Hey,
I’m working on an optimization problem and I’m using Zygote to calculate the gradients (code).
Initially a lot of the chain rules were implemented manually by code but then I switched so that Zygote can do this stuff.
Unfortunately the performance seemed to drop despite I defined computationally intensive adjoints explicitly. So I would have expected that Zygote only has to apply a few chain rules and summations.
To find the source of the performance drop, I did a profiling.
That fft.jl
uses a lot of time is reasonable since all computationally expensive calculations are FFTs. I’m more wondering about tuple.jl
and getindex
. By clicking on getindex
I got information that it is also connected to tuples.
In my source code I’m not using tuples directly except for the adjoint definitions. For example
function conv_aux(conv, rec, otf)
return conv(rec, otf)
end
function ChainRulesCore.rrule(::typeof(conv_aux), conv, rec, otf)
Y = conv_aux(conv, rec, otf)
function conv_aux_pullback(barx)
return NO_FIELDS, DoesNotExist(), conv(barx, conj(otf)), DoesNotExist()
end
return Y, conv_aux_pullback
end
and here.
I’m not really experienced in profiling or using AD, and I would be really happy if someone could give me some hints how to improve performance and why the tuples seem to cause issues.
Thanks a lot,
Felix
1 Like
I guess I found the reason for the many calls of tuple.
It was connected to a max(0.1, conv_aux(conv, rec, otf)
. I could reproduce that in a smaller example.
From a mathematical point of view that’s reasonable to cause troubles because this max
function is not differentiable at 0.1.
I still would be interested why Zygote ends up in that tuples calls a lot.
Thanks and sorry that I didn’t really provide a small standalone example,
Felix
1 Like
Hey,
I can now provide a minimal working example:
using Zygote
using FFTW
using Profile
using StatProfilerHTML
N =1000
global psf = randn((N, N))
global img = randn((N, N))
function conv(img, psf)
f_psf = fft(psf)
f_img = fft(img)
conv_res = real(ifft(f_psf .* f_img))
#return max.(0.0, conv_res)
return conv_res
end
f(img) = sum(conv(img, psf));
Zygote.gradient(f, img)[1]
@profilehtml Zygote.gradient(f, img)[1]
The results with max.
:
And without:
So I’m not sure whether I’m at the right place to discuss this.
Thanks,
Felix
I think what you’re seeing here is that Zygote’s broadcasting isn’t very fast, except on cases where it has a special rule for that function:
julia> @btime gradient(x -> sum(1 .+ max.(0.0,x)), mat) setup=(mat=randn(100,100));
990.097 μs (50054 allocations: 1.84 MiB)
julia> using Flux # Flux.relu has a special rule
julia> @btime gradient(x -> sum(1 .+ relu.(x)), mat) setup=(mat=randn(100,100));
17.888 μs (6 allocations: 234.61 KiB)
julia> using Tullio # handles gradients without Broadcast.

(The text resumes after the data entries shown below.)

r2SCAN run on amorphous GaZnO_x (Ga/Zn = 1/2), Zn atom (neighbours O at 1.97, 1.98, 2.01, 2.15 and 2.36 Å; nearest metal Zn at 2.76 Å; 4.82 Å from the defect) at interstitial H (charge 0; as a hydroxyl; nearest metals Ga at 2.4 Å, Zn at 2.5 Å, Ga at 2.6 Å, Zn at 2.7 Å and Zn at 2.8 Å) (remark: a learned potential made the glass; this form is never the stable one in HSE06) finished: integrated s spin density within the atom's PAW sphere = 0.003 electrons, atomic p spin population (PAW sphere) = 0.002 electrons, local d spin magnetization in the PAW sphere = 0.001 electrons
r2SCAN+rVV10 run on Ir(111), with a quarter layer of O in fcc hollows (2×2), after adsorbing 3.9 Cl per nm², reaction HCl(g) → Cl(surface) + 1/2 H2(g), 1.02 nm² cell (remark: this method missed its lab check) finished: mean energy change of the reaction on going from zero to this coverage = -0.77 eV
RPBE on r2SCAN geometries run on amorphous Zr41Si11N48 with one Zr atom replaced by Cu, mean over sites (remark: not checked against measurements; a learned potential made the glass; some hops differ from the host atom's; some hops don't start from their lowest state; sites were chosen for an easy hop of the host's atom) finished: impurity–vacancy binding energy with a neighboring V_Zr (positive values mean attraction) = -0.85 eV
r2SCAN+rVV10//rev-vdW-DF2 run on reaction Rh(acac)* → Rh* + acac* on Rh(211), acac: acetylacetonate (remark: this method puts whole depositions too far uphill; the slab's lower magnetic state isn't used) finished: reaction energy with each species adsorbed separately = 0.03 eV
r2SCAN with HSE06 band edges run on Ge (germanium), Te_{Ge} (remark: an unsure finite-size correction; such peaks were too low in GaN; this method missed its lab check on levels) finished: peak photon energy emitted if hole capture by the +1 charge state is radiative = 0.30 eV
r2SCAN+rVV10 run on HfCl4 adsorbate on θ-TaN(0001) with 100% NH occupancy of the next N layer sites, coverage 1.12 per nm², intact (remark: an idealized termination) finished: E_def,surf = 1.07 eV, deformation energy of the adsorbate = 3.30 eV, interaction energy between the distorted adsorbate and distorted surface = -5.89 eV, change in nonlocal dispersion energy on adsorption = -0.73 eV, zero-point vibrational energy difference upon adsorption = 0.02 eV, maximum adsorbate vibrational wavenumber (harmonic approximation) = 307 1/cm
r2SCAN on r2SCAN+rVV10 geometries run on amorphous SiO2 with 4.1 OH per nm², adsorbed product of the step O-SiH(NMe2)2* → O-SiH2(NMe2)* + MeN=CH2 (earlier: SiH(NMe2)3 binds at O-H and loses NMe2 as HNMe2), coverage 0.69 per nm² (remark: one small patch, and a learned potential made the glass; the surface is metastable, as it has a lower form; the product may have lower forms) finished: adsorbate-induced VL shift vs. the surface before adsorption = -0.16 eV
HSE06 (partly with r2SCAN force constants) + T-matrix and Boltzmann transport run on ZnInGaO4 (indium gallium zinc oxide) in R3m, rhombohedral, Sb_{Zn}, ordered model, charge +1, no free-carrier scattering, 1e20 defects/cm³ (remark: the same calculation in r2SCAN missed its lab check on dopants that give free carriers; the defect's scattering is probably a little low; the real, disordered material conducts heat much less well) finished: κ_L (⊥ c, 300 K) = 14.4 W/(m·K), lattice thermal conductivity along the c axis at room temperature = 9.38 W/(m·K)
HSE06 ΔSCF on r2SCAN geometries run on 4H-silicon carbide in P63mc, hexagonal, C_{i}–H_{i} center, 4H polytype, charge +1, on the C site with 4 Si at 1.88 to 1.90 Å, atom: C with 1 H at 1.09 Å, 1 C at 1.34 Å and 2 Si at 1.86 Å, part of the defect (remark: such values missed their lab check; it made C-H's shift too negative) finished: ΔE_B(C 1s) relative to the perfect-crystal C site average = 1.35 eV
rev-vdW-DF2//r2SCAN+rVV10 run on SiH4 adsorbed on fluorinated rutile SnO2(110), with 4.7 terminal F and 4.7 bridging F per nm², coverage 0.78 per nm², intact (remark: not checked against measurements; depends on the slab's thickness; at best metastable, as a reacted form is lower in r2SCAN+rVV10) finished: binding energy to the surface (negative if bound) = -0.19 eV
scalar-relativistic LDA run on two-atom system of uncharged N and La in free space, lowest electronic state found, relative to the separate atoms (remark: not checked against measurements) finished: energy relative to the separated atoms at R = 0.2 Å = 7209.4 eV, energy relative to the separated atoms at R = 0.25 Å = 4429.1 eV, energy relative to the separated atoms at R = 0.3 Å = 2915.2 eV, energy relative to the separated atoms at R = 0.35 Å = 2024.5 eV, energy relative to the separated atoms at R = 0.4 Å = 1447.4 eV, energy relative to the separated atoms at R = 0.45 Å = 1047.6 eV
HSE06 run on MgO (magnesium oxide), Hf_{Mg}, charge +2 finished: on-site IFC of Hf (isotropic) = 29.5 eV/Å²
PBE0-D3(BJ)//ωB97X-D3(BJ) run on the gas-phase dissociative electron attachment e⁻ + Ti(MeCp)F3 → Ti(MeCp)F2⁻ + F (remark: not checked against measurements; a ground state's spin is unsure) finished: E_th (thermochemical, 0 K) = 4.67 eV
TASK run on regular Si atom (as a self-trapping site) near the interface of monoclinic HfO2(001) on amorphous SiO2, 0.6 Å into the amorphous SiO2 from interface 1, at a site bonded to 4 O (remark: one site in one model; the carrier is trapped on other atoms nearby; the same calculation in HSE06 missed its lab check) finished: effective correlation energy U_eff at charge state +1 = -0.07 eV, effective correlation energy U_eff at charge state 0 = 5.04 eV
r2SCAN-D4//ωB97X-D3(BJ) run on gas-phase ligand-exchange reaction NbCl5 + AlH3 → NbHCl4 + AlH2Cl (remark: not checked against measurements) finished: TS enthalpy at 298 K relative to separated reactants (singlet pathway, step 2 of 2) = -100.7 kJ mol⁻¹
r2SCAN ΔSCF on HSE06 geometries run on Si4O5N2/Si(001) interface, O atom (bonded to 2 Si at 1.63 to 1.64 Å with an angle of 147°; 2.7 Å from the defect's centre; 2.7 Å into the amorphous Si4O5N2 from the interface) at a Si dangling bond (backed by three Si, a model of the Pb1 centre) with added OH (charge 0; 0.1 Å into the amorphous Si4O5N2 from the interface) in a stack (remark: atoms' shifts narrowly missed their lab check; one small model of the interface) finished: XPS binding-energy shift of O 1s from the same atom's defect-free value = 0.37 eV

julia> @btime gradient(x -> sum(@tullio y[i,j] := 1 + max(0.0,x[i,j])), mat) setup=(mat=randn(100,100));
22.290 μs (18 allocations: 156.80 KiB)
julia> using Tracker # different broadcasting, perhaps using ForwardDiff
julia> @btime Tracker.gradient(x -> sum(1 .+ max.(0.0,x)), mat) setup=(mat=randn(100,100));
94.865 μs (173 allocations: 709.87 KiB)
2 Likes
Hey,
thanks for the details.
Is it max.(0.0, x)
or 1 .+ ...
which causes the problems? I guess the first one, right?
Thanks,
Felix
Notice the crazy number of allocations in the first of your examples: about 5 per element of a 10000 entry array. The other non-Zygote examples have much less allocations.
I often observe a lot of allocations with Zygote and so far I haven’t really figured how to fix that properly.
Usually the forward passes are type stable in these situations.